Then the new 2-D random vector can be expressed as
$ Y=\left(\begin{array}{c}Y_1 \\ Y_2\end{array} \right)=A\left(\begin{array}{c}X_i \\ X_j\end{array} \right)=\left(\begin{array}{c}aX_i+bX_j \\ cX_i+dX_j\end{array} \right) $
Therefore,
$ \begin{array}{l}Cov(Y_1,Y_2)=E[(aX_i+bX_j-E(aX_i+bX_j))(cX_i+dX_j-E(cX_i+dX_j))] \\ =E[(aX_i+bX_j-aE(X_i)-bE(X_j))(cX_i+dX_j-cE(X_i)-dE(X_j))] \\ =E[acX_i^2+adX_iX_j-acX_iE(X_i)-adX_iE(X_j)+bcX_iX_j+bdX_j^2-bcX_jE(X_i)\\ -bdX_jE(X_j)-acX_iE(X_i)-adX_jE(X_i)+acE(X_i)^2+adE(X_i)E(X_j)\\ -bcX_iE(X_j)-bdX_jE(X_j)+bcE(X_i)E(X_j)+bdE(X_i)^2]\\ =E(ac(X_i-E(X_i))^2+(ad+bc)(X_i-E(X_i)(X_j-E(X_j))+bd(X_j-E(X_j))^2]\\ =(ac)Cov(X_i,X_i)+(ad+bc)Cov(X-i,X_j)+(bd)Cov(X_j,X_j)\\ =ac\sigma^2+(ad+bc)\rho\sigma^2+bd\sigma^2 \end{array} $
Let the above formula equal to 0 and $ a=b=d=1 $, we get $ c=-1 $.
Therefore, a solution is
$ A=\left(\begin{array}{cc} 1 & 1\\ -1 & 1 \end{array} \right) $.
Solution 2
Assume
$ Y=\left(\begin{array}{c}Y_i \\ Y_j\end{array} \right)=A\left(\begin{array}{c}X_i \\ X_j\end{array} \right)=\left(\begin{array}{c}a_{11}X_i+a_{12}X_j \\ a_{21}X_i+a_{22}X_j\end{array} \right) $.
Then
$ \begin{array}{l}E(Y_iY_j)=E[(a_{11}X_i+a_{12}X_j)(a_{21}X_i+a_{22}X_j)]\\ =a_{11}a_{21}\sigma^2+a_{12}a_{22}\sigma^2+(a_{11}a_{21}+a_{22}a_{11})E(X_iX_j) \end{array} $
For $ |i-j|\geq1 $, $ E(X_i,X_j)=0 $. Therefore, $ a_{11}a_{21}+a_{12}a_{22}=0 $.
One solution can be
$ A=\left(\begin{array}{cc} 1 & -1\\ 1 & 1 \end{array} \right) $.
Critique on Solution 2:
1. $ E(Y_iY_j)=0 $ is not the condition for the two random variables to be independent.

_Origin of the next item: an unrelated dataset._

amorphous Zn60As17W17Nb6 oxide; ML-r²SCAN (remark: a learned potential made the glass); DC dielectric constant 12.6
Na2SiPbO5(111) surface in C2, from the bulk band edges; ML-HSE06; VBM depth below vacuum 6.74 eV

ML-r2SCAN meta-GGA predicts that Y2HfN (20-21) (space group P63/mmc) has a surface formation energy of 1.23 J m-2. ML-RPBE predicts that Y2CuAg3 (100) (space group Cmc21) has an adsorption energy of atomic hydrogen at the GGA-RPBE level of -0.46 eV. ML-r²SCAN+U predicts that K4MgMn2CuO8 (space group P2/m) has an electron effective mass of 6.2 m_0. ML-r2SCAN meta-GGA gives amorphous Sc0.46Ta0.39Hf0.15O1.96 (remark: a learned potential made the glass) a static relative permittivity ε_r of 20.1. ML-r²SCAN+rVV10 gives P4/nmm PbBrF(001) on an I-42d CuInSe2(110) substrate (remark: this method failed a lab check) a work of separation of 0.24 J m-2. ML-r²SCAN+rVV10 predicts that amorphous Sc0.68Ta0.26N0.06 (2.515 g/cm3) (remark: a learned potential made the glass) has an energy of formation ΔE_f of 0.07 eV/atom. ML-r2SCAN meta-GGA predicts that amorphous Al0.65Ta0.22Si0.13O1.78 (remark: a learned potential made the glass) has a predicted bandgap energy with band tails included of 3.91 eV. ML-HSE06 hybrid DFT predicts that a missing nitrogen atom in Zr5H5AgClN3O3 (space group P21212) (remark: further charges may be stable) has a (0/−) CTL above the VBM of 2.65 eV. ML-BEEF-vdW, on RPBE's structures gives Ba5Ge3 (001) (space group I4/mcm) an adsorption energy ΔE_O calculated with the BEEF-vdW functional of -1.96 eV. ML-r2SCAN meta-GGA predicts that CoW on amorphous HfO2 (remark: a learned potential made the glass) has a work of separation W_sep without relaxation of 2.80 J m-2. ML-HSE06 + SOC gives the Al0.125Ga0.875Sb/In0.875Al0.125As0.5625Sb0.4375 interface, strained to AlSb (110) (remark: this method failed a lab check) a hole barrier from Al0.125Ga0.875Sb into In0.875Al0.125As0.5625Sb0.4375 of 0.23 eV. ML-r2SCAN meta-GGA predicts that Na2Ti3As4 (space group R-3m) has a shear modulus of elasticity of 24.9 GPa. ML-r²SCAN+rVV10 predicts that a Ni(001) coating on HfGeO4(001) (remark: this method failed a lab check) has a work of separation of 1.59 J m-2. ML-HSE06 + SOC predicts that In0.3125Al0.1875Ga0.5Sb/GaSb on InAs(001) (remark: this method failed a lab check) has an electron barrier from In0.3125Al0.1875Ga0.5Sb into GaSb of -0.09 eV. ML-r2SCAN meta-GGA predicts that a dilute Si solute in bcc vanadium has a solution energy referenced to the solute's elemental chemical potential of -1.56 eV. an ML model of a dielectric-dependent hybrid + SOC predicts that Sr0.5Pb0.5Zr0.75Ti0.25O3/LaAlO3 on CaHfO3(001) (remark: this method failed a lab check) has a hole barrier from Sr0.5Pb0.5Zr0.75Ti0.25O3 into LaAlO3 of 0.88 eV. ML-r²SCAN+rVV10 with HSE06 band edges predicts that a zinc-on-yttrium antisite in Y2ZnSe4 spinel (in the growth environment that most promotes this defect) (remark: further charges may be stable) has a midgap formation energy of 1.42 eV. ML-r²SCAN+rVV10 with HSE06 band edges gives Pm-3m Ca3SnO(100) on P21/m HfSe3(001) a hole barrier from Ca3SnO into HfSe3 of 1.09 eV. ML-HSE06 + SOC predicts that the In0.375Al0.625N/In0.1875Al0.8125N interface, strained to GaN (10−10) (remark: this method failed a lab check) has an electron barrier from In0.375Al0.625N into In0.1875Al0.8125N of 0.63 eV. ML-r²SCAN+rVV10 predicts that the (100) surface of Mg2Ge2As3P (space group C2) (from the bulk band edges) has an IP of 5.37 eV. ML-r2SCAN meta-GGA predicts that amorphous silicon aluminum zirconium boron oxynitride (Al/(Si+Al+Zr+B) = 0.31, Zr/(Si+Al+Zr+B) = 0.09, B/(Si+Al+Zr+B) = 0.05, N/(N+O) = 0.25) (remark: a learned potential made the glass) has a static relative permittivity ε_r of 7.36. ML-r2SCAN meta-GGA gives the (111) surface of Nb3Ag5 (space group P4/nmm) a vacuum work function of 4.13 eV. ML-r2SCAN meta-GGA gives a neutral missing cadmium atom in Na2SrCd2 (space group I4/mmm) (Cd-rich) a defect formation enthalpy ΔH_f of 0.59 eV. ML-HSE06 + SOC predicts that the Zn0.1875Cd0.8125Se/In0.0625Al0.9375As0.125Sb0.875 interface, strained to ZnS0.3125Te0.6875 (001) (remark: this method failed a lab check) has a hole barrier from Zn0.1875Cd0.8125Se into In0.0625Al0.9375As0.125Sb0.875 of -1.30 eV.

2. "For $ |i-j|\geq1 $, $ E(X_i,X_j)=0 $" is not supported by the given conditions.
Solution 3
$ Y=\left(\begin{array}{c}Y_1 \\ Y_2\end{array} \right)=AX=\left(\begin{array}{cc} a & b\\ c & d \end{array} \right)\left(\begin{array}{c}X_i \\ X_j\end{array} \right)=\left(\begin{array}{c}aX_i+bX_j \\ cX_i+dX_j\end{array} \right) $
We know that the sum of two independent Gaussian distributed random variables is still Gaussian distributed.
Thus, $ Y_1,Y_2 $ are Gaussian distributed random variables. If they are uncorrelated, then they are also independent.
$ r = \frac{COV(Y_1,Y_2)}{\sigma1\sigma2} = 0 $ $ r = E(Y_1Y_2) - E(Y_1)E(Y_2) = 0 $